A portion of the Twilight Installation in the office of ACM@UIUC

Twilight is a concept for self organizing office lighting based on similar ideas to my work on the Amorphous Facade. I did this work for my Undergraduate Senior Project with Rauhul Varma and advised by Rebecca Chen and Prof. Can Bayram.

Phillips Hue and similar lighting systems are really popular and they actually can have health benefits for their users as well as be a useful display of information. Having the correct color temperature at certain times of day for example improves peoples' happiness and their productivity. Since we spend a majority of our days in the office, it makes sense that we would want similar benefits at work. Solutions like Hue won't work in the office place due to their architecture. They operate on a hub spoke model where lights will connect to a hub which connects the lights to the network where they will be controlled by a cloud service, operated by Phillips themselves. Users are therefore beholden to Phillips to keep the service running in order to access their lights. This immediately is not acceptable to a business. This architecture also limits scalability and increases network congestion, where for every $N$ lights you need $M$ hubs. This sort of model is common place across the range of IoT devices and as a rebuttal to the current industry approach to ubiquitous computing, we present a lighting platform called Twilight that seeks to demonstrate the potential of intelligent and easy to use smart devices. Twilight achieves these goals by applying ideas from the field of swarm robotics and developing a lighting system that is self-organizing and reconfigurable.
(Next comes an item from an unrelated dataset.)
0.84, "B3LYP-D4_bonds_to_the_centre_Å": {"ring N (like atom 1) of C₆H₅N₃": [2.013], "H₂O": [2.057, 2.058, 2.064, 2.069, 2.078]}, "ωB97M-V_chemical_potential_less_that_with_no_outer_waters_kJ_per_mol": -91.2}], "the_first_cluster's_B3LYP-D4_atoms_Å": "Ru 0.000 0.000 0.000; C 1.144 -3.834 1.350; C 2.051 -4.770 1.870; C 3.309 -4.280 2.188; C 3.657 -2.916 1.998; C 2.759 -1.991 1.484; C 1.482 -2.477 1.161; N 0.355 -1.876 0.638; N -0.601 -2.756 0.506; N -0.154 -3.914 0.921; H 1.776 -5.816 2.011; H 4.058 -4.962 2.597; H 4.664 -2.590 2.266; H 3.024 -0.945 1.337; O 0.983 0.788 1.653; O 1.792 -0.029 -1.023; O -0.972 -0.734 -1.673; O -0.428 1.907 -0.645; O -1.770 0.003 1.048; H -0.803 -4.710 0.841; H 1.720 1.382 1.374; H 0.348 1.285 2.239; H 1.670 -0.005 -2.010; H 2.404 0.692 -0.722; H -1.614 -1.490 -1.607; H -0.377 -0.849 -2.452; H -1.189 1.975 -1.295; H 0.300 2.542 -0.915; H -2.589 0.103 0.488; H -1.761 0.670 1.787; O 0.920 -0.282 -3.511; H 0.428 0.496 -3.902; H 1.323 -0.768 -4.245; O -2.521 1.925 -2.251; H -3.055 2.734 -2.244; H -3.064 1.240 -1.791; O 1.262 3.934 -3.972; H 0.946 4.806 -4.261; H 2.075 3.782 -4.481; O -0.541 1.797 -4.320; H 0.017 2.594 -4.189; H -1.247 1.847 -3.643; O -1.581 3.863 1.185; H -1.187 3.255 0.527; H -0.974 4.618 1.221; O -2.598 -4.943 -0.057; H -2.622 -5.695 -0.670; H -3.329 -5.110 0.559; O -3.790 0.006 -0.689; H -4.712 0.106 -0.406; H -3.687 -0.934 -0.967; O -2.956 -2.524 -1.505; H -3.323 -2.825 -2.350; H -2.826 -3.339 -0.965; O 2.947 2.017 0.224; H 2.572 2.762 -0.303; H 3.876 2.229 0.400; O -1.131 1.793 2.901; H -1.339 2.667 2.495; H -1.341 1.842 3.865; O 1.416 3.693 -1.262; H 1.173 4.552 -0.884; H 1.435 3.824 -2.244; O -1.705 1.937 5.573; H -2.414 1.335 5.851; H -0.950 1.698 6.135"}], "notes_on_the_results": {"doubts": ["[Ru(C₆H₅N₃)(H₂O)₅]³⁺: In a cluster with outer waters: It has an imaginary wavenumber of 102i cm⁻¹, which was counted as real, so it may not be a minimum."]}, "run_times": ["a search by a learned potential (OrbMol-v2, with a cheap continuum), with single points by B3LYP-D4 in C-PCM water in PySCF, 4 runs (3 to 19 atoms): 18 to 195 s each on 8 vCPUs (AMD EPYC).", "relaxation of the likeliest forms by B3LYP-D4 in C-PCM water, in PySCF, 2 runs (19 atoms): 747 to 863 s each on 8 vCPUs (AMD EPYC).", "a search by a learned potential (OrbMol-v2, with a cheap continuum), with single points and forces by B3LYP-D4 in C-PCM water in PySCF (19 atoms): 160 s on 8 vCPUs (Intel Xeon).", "relaxation of the likeliest forms by B3LYP-D4 in C-PCM water, in PySCF, 2 runs (3 to 14 atoms): 17 to 103 s each on 4 vCPUs (AMD EPYC).", "vibrations by B3LYP-D4 in C-PCM water, in PySCF, 2 runs (3 to 14 atoms): 5 to 401 s each on 4 vCPUs (AMD EPYC).", "def2-TZVPD single points in PySCF, in four functionals in SMD water, and in ωB97M-V also in C-PCM and a vacuum, 6 runs (3 to 19 atoms): 11 to 653 s each on 4 vCPUs (AMD EPYC, Intel Xeon).", "vibrations by B3LYP-D4 in C-PCM water, in PySCF (19 atoms): 388 s on 16 vCPUs (AMD EPYC).", "a search of outer waters by a learned potential (OrbMol-v2, with a cheap continuum), 7 runs (50 to 66 atoms): 809 to 1,341 s each on 32 vCPUs (AMD EPYC, Intel Xeon).", "relaxation with outer waters by B3LYP-D4 in C-PCM water, in PySCF, 6 runs (50 to 55 atoms): 621 to 1,447 s each on 16 vCPUs (AMD EPYC, Intel Xeon).", "vibrations with outer waters by B3LYP-D4 in C-PCM water, in PySCF, 21 runs (50 to 66 atoms): 1,050 to 3,821 s each on 32 vCPUs (AMD EPYC, Intel Xeon).", "def2-TZVPD single points in PySCF, in three functionals in SMD water, 6 runs (50 to 55 atoms): 852 to 2,246 s each on 16 vCPUs (AMD EPYC, Intel Xeon).", "a search by a learned potential (OrbMol-v2, with a cheap continuum), with single points by B3LYP-D4 in C-PCM water in PySCF, 2 runs (30 to 33 atoms): 683 to 745 s each on 16 vCPUs (AMD EPYC).", "relaxation of the likeliest forms by B3LYP-D4 in C-PCM water, in PySCF, 3 runs (30 atoms): 2,892 to 3,521 s each on 16 vCPUs (AMD EPYC).", "a search by a learned potential (OrbMol-v2, with a cheap continuum), with single points and forces by B3LYP-D4 in C-PCM water in PySCF, 2 runs (30 atoms): 926 to 932 s each on 16 vCPUs (AMD EPYC).", "def2-TZVPD single points in PySCF, in four functionals in SMD water, and in ωB97M-V also in C-PCM and a vacuum, 6 runs (30 atoms): 1,214 to 1,593 s each on 8 vCPUs (AMD EPYC, Intel Xeon).", "vibrations by B3LYP-D4 in C-PCM water, in PySCF (30 atoms): 1,100 s on 32 vCPUs (Intel Xeon).", "relaxation with outer waters by B3LYP-D4 in C-PCM water, in PySCF (66 atoms): 2,561 s on 32 vCPUs (AMD EPYC).", "def2-TZVPD single points in PySCF, in three functionals in SMD water (66 atoms): 2,490 s on 32 vCPUs (AMD EPYC)."]}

Concept art for Twilight, lights are designed to be compatible with standard ceiling tiles and magnetically mounted.

Having these properties allows you to infinitely scale out the system, no longer requiring hubs to connect them. Lights communicate amongst themselves in order to change properties like their colors and having federated control of the lighting system creates desirable properties like fault tolerance. If key nodes in the system go down, the lighting system is resilient or in the worst case can partition itself into two separate fully operational systems.


Each light is setup as a box, the size of a standard ceiling tile and ringed with magnets for mounting. On the internal perimeter there is reflective tape and an LED strip as the actual light source. The strip is controlled by a Raspberry Pi and a custom control board which also connects the light to other lights in the network. Blocks are run off standard $120 VAC$ wall power.


The hardware architecture for Twilight


The custom controller for Twilight node


We chose a Raspberry Pi because in addition to building this project for our Senior Design Project we also made this as an installation for the UIUC Chapter of ACM. It was meant to be installed in their office and serve as a teaching tool for swarm robotics. Raspberry Pis make Twilight way more accessible than an embedded programming environment.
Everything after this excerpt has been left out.